▸ WORK REQUEST
Using the records provided below, locate and copy each line that contains the word "structures".

---------- DATA FOR ANALYSIS ----------

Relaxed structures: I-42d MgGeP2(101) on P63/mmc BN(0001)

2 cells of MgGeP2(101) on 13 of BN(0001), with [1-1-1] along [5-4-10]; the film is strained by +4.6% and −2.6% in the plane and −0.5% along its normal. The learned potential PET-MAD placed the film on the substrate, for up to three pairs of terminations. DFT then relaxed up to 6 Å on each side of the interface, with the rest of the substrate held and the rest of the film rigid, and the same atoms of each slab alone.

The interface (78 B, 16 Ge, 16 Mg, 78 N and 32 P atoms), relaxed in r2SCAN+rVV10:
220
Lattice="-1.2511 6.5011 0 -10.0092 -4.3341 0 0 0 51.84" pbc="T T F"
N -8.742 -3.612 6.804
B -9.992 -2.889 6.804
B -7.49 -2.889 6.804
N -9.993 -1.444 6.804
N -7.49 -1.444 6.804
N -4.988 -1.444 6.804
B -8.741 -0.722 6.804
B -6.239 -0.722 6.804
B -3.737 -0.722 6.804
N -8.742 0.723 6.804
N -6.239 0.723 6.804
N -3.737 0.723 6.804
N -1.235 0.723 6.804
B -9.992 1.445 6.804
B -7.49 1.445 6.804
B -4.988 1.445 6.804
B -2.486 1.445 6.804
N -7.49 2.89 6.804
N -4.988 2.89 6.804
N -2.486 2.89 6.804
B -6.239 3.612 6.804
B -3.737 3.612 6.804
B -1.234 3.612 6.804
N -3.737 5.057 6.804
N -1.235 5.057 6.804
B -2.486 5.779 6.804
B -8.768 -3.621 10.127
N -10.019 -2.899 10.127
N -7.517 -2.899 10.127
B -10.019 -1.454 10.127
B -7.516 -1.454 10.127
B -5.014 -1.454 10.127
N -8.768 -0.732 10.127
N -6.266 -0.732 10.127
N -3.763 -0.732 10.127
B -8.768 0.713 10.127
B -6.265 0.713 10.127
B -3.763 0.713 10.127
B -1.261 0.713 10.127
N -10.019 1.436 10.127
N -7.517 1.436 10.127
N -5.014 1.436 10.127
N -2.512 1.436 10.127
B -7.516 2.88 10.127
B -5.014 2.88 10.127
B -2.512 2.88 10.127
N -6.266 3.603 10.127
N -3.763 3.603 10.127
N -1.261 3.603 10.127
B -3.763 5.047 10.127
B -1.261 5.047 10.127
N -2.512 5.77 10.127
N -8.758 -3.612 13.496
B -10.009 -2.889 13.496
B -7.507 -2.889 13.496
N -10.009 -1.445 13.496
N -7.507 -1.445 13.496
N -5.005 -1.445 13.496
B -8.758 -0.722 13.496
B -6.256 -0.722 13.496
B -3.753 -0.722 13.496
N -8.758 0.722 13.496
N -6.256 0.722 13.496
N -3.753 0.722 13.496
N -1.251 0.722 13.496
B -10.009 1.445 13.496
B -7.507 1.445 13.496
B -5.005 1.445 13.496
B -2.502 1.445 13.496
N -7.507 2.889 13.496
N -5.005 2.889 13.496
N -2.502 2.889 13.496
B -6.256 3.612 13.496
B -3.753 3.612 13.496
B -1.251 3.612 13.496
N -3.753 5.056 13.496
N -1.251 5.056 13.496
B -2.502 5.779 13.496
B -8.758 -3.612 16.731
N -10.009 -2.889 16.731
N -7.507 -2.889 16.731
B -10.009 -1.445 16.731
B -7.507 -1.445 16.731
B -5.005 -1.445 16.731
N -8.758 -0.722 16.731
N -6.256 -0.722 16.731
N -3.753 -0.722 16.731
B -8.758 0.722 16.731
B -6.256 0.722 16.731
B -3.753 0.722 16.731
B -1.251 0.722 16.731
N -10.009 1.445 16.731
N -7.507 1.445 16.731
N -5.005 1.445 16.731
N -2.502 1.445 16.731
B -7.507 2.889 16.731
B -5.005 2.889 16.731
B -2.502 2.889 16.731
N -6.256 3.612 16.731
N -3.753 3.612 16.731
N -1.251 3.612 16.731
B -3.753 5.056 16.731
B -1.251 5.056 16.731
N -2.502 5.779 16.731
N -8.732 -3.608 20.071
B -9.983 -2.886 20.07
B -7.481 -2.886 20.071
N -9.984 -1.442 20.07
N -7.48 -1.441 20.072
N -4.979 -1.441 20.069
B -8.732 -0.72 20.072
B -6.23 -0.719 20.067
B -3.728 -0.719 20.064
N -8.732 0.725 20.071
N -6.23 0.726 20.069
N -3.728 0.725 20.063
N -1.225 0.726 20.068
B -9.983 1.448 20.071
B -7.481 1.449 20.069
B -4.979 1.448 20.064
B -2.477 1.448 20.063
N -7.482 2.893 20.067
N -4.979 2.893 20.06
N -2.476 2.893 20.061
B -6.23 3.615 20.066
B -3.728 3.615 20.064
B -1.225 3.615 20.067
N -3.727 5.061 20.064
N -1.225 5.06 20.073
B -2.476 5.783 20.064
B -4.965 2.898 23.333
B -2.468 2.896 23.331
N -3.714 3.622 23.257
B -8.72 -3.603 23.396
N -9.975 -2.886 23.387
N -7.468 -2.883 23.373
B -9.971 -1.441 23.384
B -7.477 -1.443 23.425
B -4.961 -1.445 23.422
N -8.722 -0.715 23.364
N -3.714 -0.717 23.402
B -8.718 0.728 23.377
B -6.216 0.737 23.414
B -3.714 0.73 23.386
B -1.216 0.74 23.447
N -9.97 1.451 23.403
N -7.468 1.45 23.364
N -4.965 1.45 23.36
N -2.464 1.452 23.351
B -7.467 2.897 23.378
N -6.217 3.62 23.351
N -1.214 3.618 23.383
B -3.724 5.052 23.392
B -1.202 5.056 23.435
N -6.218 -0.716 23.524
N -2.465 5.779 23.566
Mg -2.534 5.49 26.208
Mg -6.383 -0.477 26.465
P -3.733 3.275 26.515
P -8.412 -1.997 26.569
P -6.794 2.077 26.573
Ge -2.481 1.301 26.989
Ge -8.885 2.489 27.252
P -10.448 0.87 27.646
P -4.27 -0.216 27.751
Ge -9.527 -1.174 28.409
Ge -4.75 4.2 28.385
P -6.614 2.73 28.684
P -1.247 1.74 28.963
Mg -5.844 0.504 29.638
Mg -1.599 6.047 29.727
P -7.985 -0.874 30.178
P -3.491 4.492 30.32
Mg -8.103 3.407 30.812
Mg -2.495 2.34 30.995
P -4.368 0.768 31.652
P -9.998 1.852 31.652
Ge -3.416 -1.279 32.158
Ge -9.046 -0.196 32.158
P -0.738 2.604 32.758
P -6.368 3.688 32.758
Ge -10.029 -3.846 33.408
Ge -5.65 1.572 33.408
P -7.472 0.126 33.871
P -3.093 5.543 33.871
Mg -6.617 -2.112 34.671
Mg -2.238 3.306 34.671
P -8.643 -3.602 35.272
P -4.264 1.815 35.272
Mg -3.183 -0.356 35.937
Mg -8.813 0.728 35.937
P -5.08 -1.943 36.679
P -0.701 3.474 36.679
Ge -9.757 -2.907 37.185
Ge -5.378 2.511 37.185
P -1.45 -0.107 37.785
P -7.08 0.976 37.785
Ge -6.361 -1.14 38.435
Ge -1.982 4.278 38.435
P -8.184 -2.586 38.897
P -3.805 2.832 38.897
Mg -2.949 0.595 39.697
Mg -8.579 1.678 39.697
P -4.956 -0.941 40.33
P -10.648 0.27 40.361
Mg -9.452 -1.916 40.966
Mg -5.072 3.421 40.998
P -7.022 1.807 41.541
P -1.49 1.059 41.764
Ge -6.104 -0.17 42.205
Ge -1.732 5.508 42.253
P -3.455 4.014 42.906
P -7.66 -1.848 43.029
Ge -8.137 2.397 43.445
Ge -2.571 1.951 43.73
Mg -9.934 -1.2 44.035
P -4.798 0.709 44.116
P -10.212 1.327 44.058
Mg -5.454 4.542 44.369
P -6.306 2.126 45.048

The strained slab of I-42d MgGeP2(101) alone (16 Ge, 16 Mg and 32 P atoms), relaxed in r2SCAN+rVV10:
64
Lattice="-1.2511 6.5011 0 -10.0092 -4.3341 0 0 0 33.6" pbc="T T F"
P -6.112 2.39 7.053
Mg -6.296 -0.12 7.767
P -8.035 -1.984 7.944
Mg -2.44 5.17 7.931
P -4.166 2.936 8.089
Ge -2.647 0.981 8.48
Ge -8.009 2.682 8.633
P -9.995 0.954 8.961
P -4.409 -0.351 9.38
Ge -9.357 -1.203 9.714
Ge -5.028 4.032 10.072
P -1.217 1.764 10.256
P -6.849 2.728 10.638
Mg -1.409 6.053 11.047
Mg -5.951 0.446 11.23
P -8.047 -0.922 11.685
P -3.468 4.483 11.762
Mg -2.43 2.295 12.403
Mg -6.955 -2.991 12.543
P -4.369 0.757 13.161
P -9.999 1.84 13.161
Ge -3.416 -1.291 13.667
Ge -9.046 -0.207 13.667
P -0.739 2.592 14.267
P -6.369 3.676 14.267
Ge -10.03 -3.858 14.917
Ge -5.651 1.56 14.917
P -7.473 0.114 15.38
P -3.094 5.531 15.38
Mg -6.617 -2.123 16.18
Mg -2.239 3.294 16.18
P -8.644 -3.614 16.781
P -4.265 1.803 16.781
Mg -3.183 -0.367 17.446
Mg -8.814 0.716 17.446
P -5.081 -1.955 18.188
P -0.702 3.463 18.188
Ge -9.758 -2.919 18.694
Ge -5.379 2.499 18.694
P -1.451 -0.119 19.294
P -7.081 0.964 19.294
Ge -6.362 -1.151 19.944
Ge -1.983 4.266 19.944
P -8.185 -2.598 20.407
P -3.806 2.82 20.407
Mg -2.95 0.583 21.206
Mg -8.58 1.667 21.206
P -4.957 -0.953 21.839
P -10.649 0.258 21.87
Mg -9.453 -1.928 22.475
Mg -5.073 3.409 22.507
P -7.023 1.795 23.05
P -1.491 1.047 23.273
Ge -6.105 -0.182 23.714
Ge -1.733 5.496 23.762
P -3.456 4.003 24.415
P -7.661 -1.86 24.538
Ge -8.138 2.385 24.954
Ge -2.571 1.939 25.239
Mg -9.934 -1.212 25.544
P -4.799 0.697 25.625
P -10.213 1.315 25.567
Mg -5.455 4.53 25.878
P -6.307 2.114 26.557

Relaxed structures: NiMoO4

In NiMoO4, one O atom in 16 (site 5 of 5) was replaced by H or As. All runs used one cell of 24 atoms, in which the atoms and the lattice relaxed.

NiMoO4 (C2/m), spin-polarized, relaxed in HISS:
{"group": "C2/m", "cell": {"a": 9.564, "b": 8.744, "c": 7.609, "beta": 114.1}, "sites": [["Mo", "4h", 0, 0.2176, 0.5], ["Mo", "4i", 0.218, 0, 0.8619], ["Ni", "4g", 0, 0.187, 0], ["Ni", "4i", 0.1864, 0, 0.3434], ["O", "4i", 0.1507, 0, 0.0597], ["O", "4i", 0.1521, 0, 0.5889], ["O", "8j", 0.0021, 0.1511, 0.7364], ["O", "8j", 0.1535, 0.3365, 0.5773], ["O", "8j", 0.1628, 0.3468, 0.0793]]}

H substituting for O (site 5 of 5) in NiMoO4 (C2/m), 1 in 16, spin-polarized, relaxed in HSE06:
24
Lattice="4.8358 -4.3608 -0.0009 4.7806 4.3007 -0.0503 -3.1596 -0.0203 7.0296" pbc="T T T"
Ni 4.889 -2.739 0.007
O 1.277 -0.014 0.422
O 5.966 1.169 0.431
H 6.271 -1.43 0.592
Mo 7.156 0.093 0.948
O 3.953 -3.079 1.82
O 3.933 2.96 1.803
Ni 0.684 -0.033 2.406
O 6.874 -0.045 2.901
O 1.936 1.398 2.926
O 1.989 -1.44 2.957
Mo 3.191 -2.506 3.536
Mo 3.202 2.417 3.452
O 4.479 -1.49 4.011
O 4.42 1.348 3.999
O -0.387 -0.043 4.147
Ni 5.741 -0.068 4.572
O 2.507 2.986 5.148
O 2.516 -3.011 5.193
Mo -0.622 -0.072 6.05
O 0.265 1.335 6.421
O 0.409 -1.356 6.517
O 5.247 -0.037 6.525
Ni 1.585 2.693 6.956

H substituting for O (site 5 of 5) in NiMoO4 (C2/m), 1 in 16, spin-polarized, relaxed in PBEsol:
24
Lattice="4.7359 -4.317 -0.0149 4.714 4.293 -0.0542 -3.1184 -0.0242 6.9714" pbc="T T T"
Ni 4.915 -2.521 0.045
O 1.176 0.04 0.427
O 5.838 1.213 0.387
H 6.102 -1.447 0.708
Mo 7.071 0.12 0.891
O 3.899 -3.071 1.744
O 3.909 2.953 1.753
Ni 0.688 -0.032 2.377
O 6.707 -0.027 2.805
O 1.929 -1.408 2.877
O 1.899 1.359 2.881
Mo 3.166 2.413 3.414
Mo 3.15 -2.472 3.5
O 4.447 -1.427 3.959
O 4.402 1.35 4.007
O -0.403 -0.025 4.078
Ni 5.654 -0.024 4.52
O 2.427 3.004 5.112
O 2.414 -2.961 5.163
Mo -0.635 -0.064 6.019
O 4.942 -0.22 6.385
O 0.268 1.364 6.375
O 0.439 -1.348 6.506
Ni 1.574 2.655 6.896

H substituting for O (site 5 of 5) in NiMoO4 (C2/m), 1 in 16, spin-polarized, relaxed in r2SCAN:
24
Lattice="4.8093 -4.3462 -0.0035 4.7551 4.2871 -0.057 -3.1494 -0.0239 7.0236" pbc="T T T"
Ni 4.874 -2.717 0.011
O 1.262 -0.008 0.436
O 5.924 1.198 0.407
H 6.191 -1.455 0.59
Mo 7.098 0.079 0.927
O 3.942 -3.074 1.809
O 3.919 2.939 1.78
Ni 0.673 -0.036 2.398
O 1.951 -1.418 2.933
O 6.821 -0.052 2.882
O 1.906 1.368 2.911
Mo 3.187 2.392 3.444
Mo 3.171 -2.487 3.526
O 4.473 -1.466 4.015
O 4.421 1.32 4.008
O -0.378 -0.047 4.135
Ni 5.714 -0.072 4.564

----------

▸ EXERCISE SOLUTION
Relaxed structures: I-42d MgGeP2(101) on P63/mmc BN(0001)
Relaxed structures: NiMoO4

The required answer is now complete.